As I was to discover, being a research psychologist was a much better fit for my personality. I have yet to encounter a life-threatening emergency at work, and it is a perfect fit for my creative, analytical, and enthusiastic personality traits. This example illustrates the notion that just because we can do something doesn't mean that we should or that we will even want to.

Personality Influences the Job Roles We Choose

The Five Factor Model of personality, also known as the Big Five, has been used to understand the relationships between personality, career selection, and job performance. The Big Five are Openness (to new experiences), Conscientiousness, Extraversion, Agreeableness, and Neuroticism (often referred to in its inverse as Emotional Stability). One study showed that students' personalities were related to the types of jobs they said they would chose. Choosing managerial roles was associated with higher agreeableness and conscientiousness and to a lesser extent higher extraversion and lower emotional stability. Choosing research and science roles was associated with higher extraversion and openness and to a lesser extent lower emotional stability. Finally, choosing technical roles was associated positively with extraversion and openness and to a lesser extent with higher conscientiousness and agreeableness.

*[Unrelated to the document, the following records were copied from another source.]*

At the GLLB-SC level, rhombohedral Ag6BiSbSe6 (#146) shows a hole mass (harmonic mean over directions) of 0.499 m_e.
At the DFT-PBE level, monoclinic LuInO3 (#12) shows a calculated band gap of 2.57 eV.
At the DFT-PBEsol level, L12 MnPt3 shows a magnetic moment of 1.05 μB per atom. As measured, it has a saturation moment per atom of 1.01 μB.
According to PBE+U, orthorhombic MnFeCr4O8 (#44) has a largest spin moment on one atom of 4.570 μB.
According to DFT-PBEsol, rhombohedral K4CdAs2 (#166) has a volume of 37.5 Å³ per atom. In experiments on K4CdAs2 (R-3m), the volume is 38.42 Å³/atom (diffraction).
At the DFT-PBE level, CSi5 (Imm2) shows a density of 2.552 g/cm³, a mean distance to the nearest neighbour of 2.071 Å, a lattice constant a of 3.569 Å, a lattice constant b of 10.86 Å, a lattice constant c of 5.117 Å and a mean distance from the C site to its 4 nearest neighbours of 1.982 Å.
According to PBE+D3(BJ), rhombohedral SrAl2B2S7 (#155) has a volume of 26.4 Å³ per atom.
According to HSE06@PBE, monoclinic YInN2 (#11) (+3% biaxial strain in the (010) plane, other dimensions held) has a calculated smallest direct gap of 1.162 eV.
At the DFT-r2SCAN level, a sheet of HfSn3Se6S2 shows an ionization energy of 6.39 eV.
At the HSEsol level, rhombohedral B2AsSb (#160) (-2% uniaxial strain along [0001]) shows a calculated smallest direct gap of 2.141 eV.
At the PBE+D3(BJ) level, HfSTe (R3m) (on the lattice of MoSTe) shows a density of states within about 0.2 eV of the Fermi level of 0.852 states/eV per atom, a mean Fermi velocity of 3.399 10⁵ m/s, an elastic constant C11 of 61.40 GPa, an elastic constant C12 of 119.8 GPa, an elastic constant C13 of 52.55 GPa and an elastic constant C33 of 165.4 GPa.
At the PET-OMat-S (machine-learned potential) level, RuRhCo2 (P3m1) shows a formation energy of 0.09 eV per atom.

A literature review further suggests a link between personality and job search. For example, those low on emotional stability are more likely to choose jobs that are low in complexity where they have a consistent routine and can work independently. Additionally, a study of people planning to enter different fields found that personality differences in the groups were well-defined (e.g., the civil engineering group was characterized by low emotional stability, high conscientiousness and low openness; the theater/drama group was characterized by high extraversion and low agreeableness).

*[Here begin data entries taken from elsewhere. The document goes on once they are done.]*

FePt3Ni2 (space group Cmmm), neutral Ni-on-Fe antisite, 36-atom cell, from the pure elements by HSE06 (remark: doubtful: it includes the strain energy of another functional's geometry) => defect formation enthalpy ΔH_f -0.7 eV
HfNiZn11 (space group P-1), neutral Zn vacancy (next to 1 Hf, 1 Ni and 12 Zn), 26-atom cell, from the pure elements by r2SCAN+SOC => defect formation enthalpy ΔH_f 1.1 eV
Ba9In4 (space group P-1), V_{In}^{×}, In-rich case, periodic cell with 26 atoms by PBEsol => defect formation enthalpy ΔH_f 1.2 eV
Mg2Sc3Ag3 (space group P-1), neutral Ag-on-Sc antisite (next to 6 Ag, 4 Mg and 4 Sc), 32-atom cell, from the pure elements by HSE06 (remark: doubtful: it includes the strain energy of another functional's geometry) => defect formation enthalpy ΔH_f 0.3 eV
Na2MgAlF7 (space group Imma), neutral Na vacancy (4-fold site), 44-atom cell, from the pure elements by SevenNet-0+D3(BJ) (machine-learned potential) => defect formation enthalpy ΔH_f 5.2 eV
Ag3Ga2Al6 (space group R-3m), N_{i}^{×}, 44-atom cell, chemical potentials of the pure elements by LDA (remark: doubtful: it includes the strain energy of another functional's geometry) => defect formation enthalpy ΔH_f -2.1 eV
Pb4CdSTe4 (space group C2/m), neutral Te-on-Pb antisite (next to 3 S and 3 Te), 30-atom cell, from the pure elements by r2SCAN => defect formation enthalpy ΔH_f 2.0 eV
Ta2W2S3Se5 (space group P3m1), V_{Se}^{×} (site 1 of 5), 48-atom cell, chemical potentials of the pure elements by r2SCAN-L (remark: doubtful: it includes the strain energy of another functional's geometry) => defect formation enthalpy ΔH_f 3.2 eV
Sc3TiN4 (space group Cmmm), Ti_{Sc}^{×} (site 1 of 2), 32-atom cell, chemical potentials of the pure elements by r2SCAN+rVV10 => defect formation enthalpy ΔH_f 0.8 eV
In5P3AsSb (space group Cm), O_{i}^{×}, 30-atom cell, chemical potentials of the pure elements by MACE-MPA-0 (machine-learned potential) => defect formation enthalpy ΔH_f -1.7 eV
In5AlSb6 (space group P-4m2), neutral Sb-on-In antisite (site 2 of 3), 24-atom cell, from the pure elements by LDA (remark: doubtful: it includes the strain energy of another functional's geometry) => defect formation enthalpy ΔH_f 1.5 eV
In2Ga2PSb3 (space group P3m1), P_{i}^{×}, 32-atom cell, chemical potentials of the pure elements by MS0 (remark: doubtful: it includes the strain energy of another functional's geometry) => defect formation enthalpy ΔH_f 2.2 eV
Sn3Ge3Si8 (space group R3m), V_{Sn}^{×} (site 1 of 3), 42-atom cell, chemical potentials of the pure elements by PET-OMat-S (machine-learned potential) (remark: doubtful: a label or description may not fit the structure that was computed) => defect formation enthalpy ΔH_f 1.8 eV
Hf3CN2 (space group P-1), V_{Hf}^{×} (site 1 of 4), 24-atom cell, chemical potentials of the pure elements by r2SCAN => defect formation enthalpy ΔH_f 3.8 eV
RuNiCu9Al (space group P3m1), neutral Cu vacancy (next to 8 Cu), 36-atom cell, from the pure elements by r2SCAN => defect formation enthalpy ΔH_f 1.0 eV
Ga7Al3 (space group P-1), V_{Ga}^{×} (site 2 of 4), Ga-rich case, periodic cell with 30 atoms by r2SCAN+D4+SOC (remark: doubtful: it includes the strain energy of another functional's geometry) => defect formation enthalpy ΔH_f 0.1 eV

Personality Links to Job Performance

Personality doesn't just influence which jobs we choose, but also how well we do in those jobs. Years of research into personality and job performance tells us that personality is linked to performance differentially, based on the specific job. For some jobs, like customer service, all five dimensions are related to job performance. Research on call centers finds that conscientiousness, emotional stability, and agreeableness all positively correlate with the productivity of employees, but extraversion and openness do not.

In sales and management positions, extraversion and conscientiousness are the best predictors of job performance. Across skilled and semi-skilled jobs, conscientiousness and emotional stability emerge as the strongest predictors of job performance.

Personality has a positive influence on the careers we choose and on how well we do in them. So it makes good sense, as an individual, to have an accurate view of what you are like. An effective way to accomplish this is by completing a personality questionnaire. And if you need any more convincing: It's often said that people are hired on the basis of their capabilities (skill, knowledge, and intellect) but fired because of their personalities!